The sound that set off this flight turned out to be a motorcycle backfiring. Just days after devastating shootings at an El Paso Walmart and a Dayton bar, widespread panic befell Times Square, with surges of people mistaking the noise for a gunshot or a bombing.

These are the times that we live in. Sounds we would typically attribute to loud motorcycles or the tops of dumpsters slamming shut could be the open firings of a gunman, the prelude to blood spilling in the streets. One woman present for the torrent in Times Square thought her daughter would be shot in front of her; 22 people were in El Paso. Children grow up practicing active shooter drills in school, learning about Columbine and Sandy Hook like they learn about 9/11. 

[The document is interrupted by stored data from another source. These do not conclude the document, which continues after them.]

{"compound": "O-covered Ir(111) (0.25 ML, fcc sites, 2×2)", "system": "Cl atom (bonded to Al, and to Ir of the surface) of intact adsorbed AlMe2Cl, coverage 0.98 per nm²", "method": "RPBE ΔSCF on r2SCAN+rVV10 geometries", "remark": "its lab check passed, but had no case like this; at best metastable, as a reacted form is lower", "chlorine 2p3/2 electron binding energy below the Fermi level after calibration against a single experimental peak [eV]": 198.26}
{"compound": "uncovered (110) face of tungsten", "system": "Cl atom (bonded to 3 W of the surface; one of 2 alike) of reacted AlCl3 (split into AlCl (on W) and 2 × Cl (on W)), coverage 0.88 per nm²", "method": "r2SCAN ΔSCF on r2SCAN+rVV10 geometries", "remark": "its lab check passed, but had no case like this; other products may be lower", "chlorine 2p3/2 electron binding energy below the Fermi level after calibration against a single experimental peak [eV]": 199.61}
{"compound": "(110) surface of molybdenum with a 2×1 superstructure of oxygen in threefold hollows at half-monolayer coverage", "system": "Cl atom (bonded to 3 Mo of the surface) of reacted SiH2Cl2 (split into ClH2Si (on O) and Cl (on Mo)), coverage 0.89 per nm²", "method": "RPBE ΔSCF on r2SCAN+rVV10 geometries", "remark": "its lab check passed, but had no case like this; other products may be lower", "chlorine 2p3/2 electron binding energy below the Fermi level after calibration against a single experimental peak [eV]": 199.12}
{"compound": "SiO2(101) (α-cristobalite, single SiOH: 4.9 nm⁻²)", "system": "Cl atom (in Cl4Mo; bonded to Mo; accepting 2 H bonds from O; one of 2 alike) of the adsorbed product of the step O-H* + MoCl5 → O-MoCl4* + HCl, coverage 0.61 per nm²", "method": "PBEsol ΔSCF on r2SCAN+rVV10 geometries", "remark": "its lab check passed, but had no case like this; the product may have lower forms", "Cl 2p3/2 binding energy (referenced to the vacuum level of the adsorbate-free surface, calibrated to one measured line) [eV]": 204.86}
{"compound": "clean NiSi(010) (Pnma setting, b the shortest axis)", "system": "Cl atom (in Cl4Si2; bonded to Si, and to Si of the surface) of reacted Si2Cl6 (split into Cl4Si2 (on Ni and Si) and 2 × Cl (on Si)), coverage 0.89 per nm²", "method": "r2SCAN ΔSCF on r2SCAN+rVV10 geometries", "remark": "its lab check passed, but had no case like this; the thin slab distorts; the surface is metastable, as it has a lower form; other products may be lower", "chlorine 2p3/2 electron binding energy below the Fermi level after calibration against a single experimental peak [eV]": 199.52}
{"compound": "bare Ru(0001)", "system": "Cl atom (in ClMoO2; bonded to Mo) of the adsorbed product of the step MoO2Cl2 → MoO2Cl* + Cl*, coverage 0.99 per nm²", "method": "r2SCAN ΔSCF on r2SCAN+rVV10 geometries", "remark": "its lab check passed, but had no case like this; the product may have lower forms", "chlorine 2p3/2 electron binding energy below the Fermi level after calibration against a single experimental peak [eV]": 198.44}
{"compound": "silicon (100) surface in the 2×1 reconstruction with one chlorine atom bonded to each dimer atom", "system": "surface Cl atom (bonded to Hf of the adsorbate; 2.7 Å above the adsorbate-free surface's top heavy atom) beside reacted HfBr4 (split into Br3ClHf (with Cl from the slab, with no bond to the surface) and Br (on Si)), coverage 0.85 per nm²", "method": "HSE06 ΔSCF on r2SCAN+rVV10 geometries", "remark": "its lab check passed, but had no case like this; other products may be lower", "Cl 2p3/2 binding energy (referenced to the vacuum level of the adsorbate-free surface, calibrated to one measured line) [eV]": 204.81}
{"compound": "fluorinated monoclinic HfO2(-111) surface (18.3 F/nm²)", "system": "Cl atom (bonded to Si, and to Hf of the surface) of intact adsorbed SiMe3Cl, coverage 0.76 per nm²", "method": "HSE06 ΔSCF on r2SCAN+rVV10 geometries", "remark": "its lab check passed, but had no case like this; the surface is metastable, as it has a lower form; a bond of the surface opens", "Cl 2p3/2 binding energy (referenced to the vacuum level of the adsorbate-free surface, calibrated to one measured line) [eV]": 206.86}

My former high school is around a half hour drive from Sandy Hook Elementary School. I remember where I was when word of that shooting broke. I remember when administrators informed us over the PA system, our principal somber and grappling to find gentle phrasings as he considered putting the entire district into a shutdown. I remember having early dismissals and a day off for two different incidences, one a bomb threat, the other a shooting threat. Neither were real, but the fear that they could have been still lingers. We took on even more drills and protocols, much in the way generations past took on nuclear fallout drills, hiding under desks and turning out lights. Except in this era, the violence doesn’t have a single origin, rooted in international political turmoil; this violence could come from anyone, at any time. 

Many conservatives characterize taxes and unemployment rates as some of the issues that keep folks up at night; these are the so-called kitchen-table topics that should be at the top of everyone’s political agendas. “It’s the economy,” they say of Americans’ concerns of interest. 

But it’s time to wake up. For my generation, gun violence and “progressive” issues like it are the types of “kitchen table” topics that keep us up at night. When I first moved into my dorm at Vassar, I remember laying wide awake at night with my new roommate. Making friends and finding my way around campus for the first time was far from my mind. Instead, I was formulating an action plan in the event that a shooter entered the building. Which of the three exits would I run to? 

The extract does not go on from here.